A Virginia mother says that the state Division of Child Support Enforcement failed to provide her with the full child support payment she is entitled to receive. Each month, her ex-husband writes a check to the state for $1,500, but the woman said she was only credited with $15 in December. She explains that she did not know the money was missing until she attempted to make a purchase with her debit card and it was declined. It was at that point that she discovered her account had accrued over $600 in overdraft charges.

The state has denied responsibility and refused to pay for the expenses, claiming the incorrect child support payment was caused by an error on the ex-husband's check. A copy of the check shows that while the zeros in "$1,500" were written smaller than the preceding numbers, the second line clearly shows "Fifteen hundred even."

A representative from the Virginia Division of Child Support Enforcement claims that both her agency and the bank that processed the check recorded the payment as $15. She said she will instruct the woman's ex-husband on more appropriate check-writing techniques. The man argued that his check clearly showed the correct amount. He questioned why the state would not admit to what he sees as an obvious mistake.

The mother eventually received the full $1,500 payment. The state has thus far refused to pay for her overdraft fees, but the representative explained, "We look at everything individually." She added that the mother is responsible for overdrawing from her account, regardless of any error made in processing the check.

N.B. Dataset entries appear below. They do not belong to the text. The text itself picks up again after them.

Relaxed surfaces of B6LiNa5O12 (C2)

Miller indices refer to the conventional cell with roughly a = 6.4 Å, b = 6.4 Å, c = 10.2 Å, beta = 108.5°. A slab's termination, or an adsorbate's site, needn't be the most stable one. Unless it was free, the lattice is the bulk crystal's, which may come from another functional.

A (001) slab (12 B, 2 Li, 10 Na and 24 O atoms), relaxed in r2SCAN with the first 24 atoms held:
48
Lattice="4.5323 0 0 -0.0473 4.532 0 0 0 33.2607" pbc="T T F"
O 3.092 0.265 12.121
B 4.504 0.011 12.512
Na 2.261 2.297 12.575
O 0.216 3.167 12.988
O 0.263 0.904 13.675
B -0.012 2.28 14.164
Na 2.202 4.517 14.164
O 3.141 2.541 14.653
O 0.872 2.518 15.34
Na 0.028 0.021 15.753
B 2.252 2.24 15.816
O 2.52 0.831 16.207
O 2.449 3.086 17.054
Na 4.497 2.28 17.398
B 2.216 4.526 17.415
O 0.872 0.288 17.817
O 3.141 0.33 18.562
B 0.017 0.021 18.986
Li 2.172 2.199 18.986
O 0.294 3.148 19.41
O 0.275 0.879 20.155
B 4.499 2.266 20.557
Na 2.229 4.525 20.574
O 3.056 2.484 20.918
Na 2.282 0.116 7.437
O 0.074 0.755 7.575
B 4.432 1.923 8.161
O 3.18 2.602 8.224
O 0.876 2.598 8.915
Li 4.233 4.225 9.189
B 2.266 2.276 9.363
O 2.565 0.871 9.74
O 2.521 3.134 10.523
B 2.198 4.531 10.909
Na -0.006 2.231 10.964
O 0.818 0.211 11.281
O 0.8 2.524 21.779
B 2.211 2.27 22.166
Na 4.462 4.515 22.159
O 2.491 0.884 22.606
O 2.53 3.155 23.334
B 2.223 4.531 23.77
Na 4.446 2.114 23.86
O 0.866 0.202 24.209
O 3.162 0.314 24.936
B 4.392 4.231 25.111
Na 2.329 2.531 25.92
O 0.07 3.194 25.898

A (001) slab (24 B, 4 Li, 20 Na and 48 O atoms), relaxed in r2SCAN:
96
Lattice="6.4429 0 0 0 6.376 0 0 0 34.1082" pbc="T T F"
O 2.589 0.32 6.548
B 1.887 1.34 6.78
O 1.238 2.389 7.028
Na 1.913 4.616 7.333
Na 4.473 6.079 7.507
O 0.097 5.649 8.111
Na 6.117 3.161 8.476
O 3.983 4 8.495
B 6.345 6.248 9.267
O 5.324 0.855 9.417
B 3.217 3.462 9.429
O 1.877 3.885 9.647
O 3.644 2.47 10.35
Na 1.6 1.605 10.491
O 0.56 5.872 10.468
B 4.872 1.619 10.643
Na 4.941 4.815 10.676
B 1.599 4.796 10.794
O 5.999 2.491 10.985
O 2.872 5.406 11.176
O 4.525 0.714 11.743
O 1.103 4.034 11.95
B 6.392 3.169 12.24
B 3.287 6.356 12.224
Li 0.06 0.245 12.342
Li 3.185 3.359 12.264
O 2.11 0.818 12.575
O 5.146 3.883 12.736
O 0.355 2.226 13.31
O 3.721 5.688 13.469
B 1.632 1.607 13.746
Na 4.7 1.607 13.793
B 4.831 4.805 13.857
Na 1.693 4.885 13.885
O 2.711 2.577 14.132
O 6.067 5.562 14.233
O 1.284 0.78 14.932
O 4.355 4.068 15.081
Na 6.42 3.17 15.336
B 0.074 0.03 15.395
B 3.193 3.217 15.422
Na 3.284 6.353 15.575
O 5.374 0.865 15.809
O 2.002 3.948 15.956
O 3.615 2.281 16.499
O 0.51 5.679 16.63
Na 1.511 1.622 17.004
B 4.849 1.602 17
B 1.597 4.79 17.108
Na 4.936 4.81 17.104
O 5.937 2.491 17.478
O 2.832 5.469 17.609
O 4.444 0.76 18.152
O 1.073 4.053 18.299
Na 3.163 3.165 18.534
B 3.254 0.029 18.687
B 6.373 3.218 18.714
Na 0.027 6.358 18.772
O 2.091 0.88 19.028
O 5.162 3.968 19.176
O 0.38 2.374 19.875
O 3.736 5.765 19.977
Na 4.754 1.697 20.223
B 1.616 1.617 20.252
Na 1.747 4.795 20.316
B 4.814 4.795 20.362
O 2.726 2.5 20.639
O 6.092 5.415 20.799
O 1.3 0.695 21.372
O 4.337 4.006 21.534
Li 3.261 0.171 21.844
Li 6.387 3.433 21.766
B 3.159 3.168 21.884
B 0.054 6.357 21.868
O 5.344 0.846 22.158
O 1.922 3.902 22.366
O 3.575 2.218 22.932
O 0.448 5.679 23.123
B 4.848 1.608 23.314
Na 1.506 1.627 23.432
B 1.575 4.807 23.465
O 5.886 2.684 23.64
Na 4.847 4.793 23.617
O 2.803 5.658 23.758
O 4.57 0.697 24.461
B 3.23 0.274 24.679
O 1.122 4.043 24.691
B 0.102 3.06 24.841
O 2.464 0.812 25.613
Na 0.33 6.349 25.632
O 6.35 2.461 25.997
Na 1.974 2.891 26.601
Na 4.534 1.428 26.775
O 5.209 5.577 27.08
B 4.559 4.528 27.328
O 3.858 3.508 27.56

This is definitely a frustrating situation to occur right before the holidays. Hopefully the woman will be able to recover at least some of the fees drawn against her account. It also illustrates a valuable lesson to other parents who write checks to the state to satisfy their child support. While without seeing a picture of the actual check it is difficult to determine the clarity of the writing, it is always important to make sure all of the numbers and letters written on a check are legible in order to avoid problems like this woman encountered.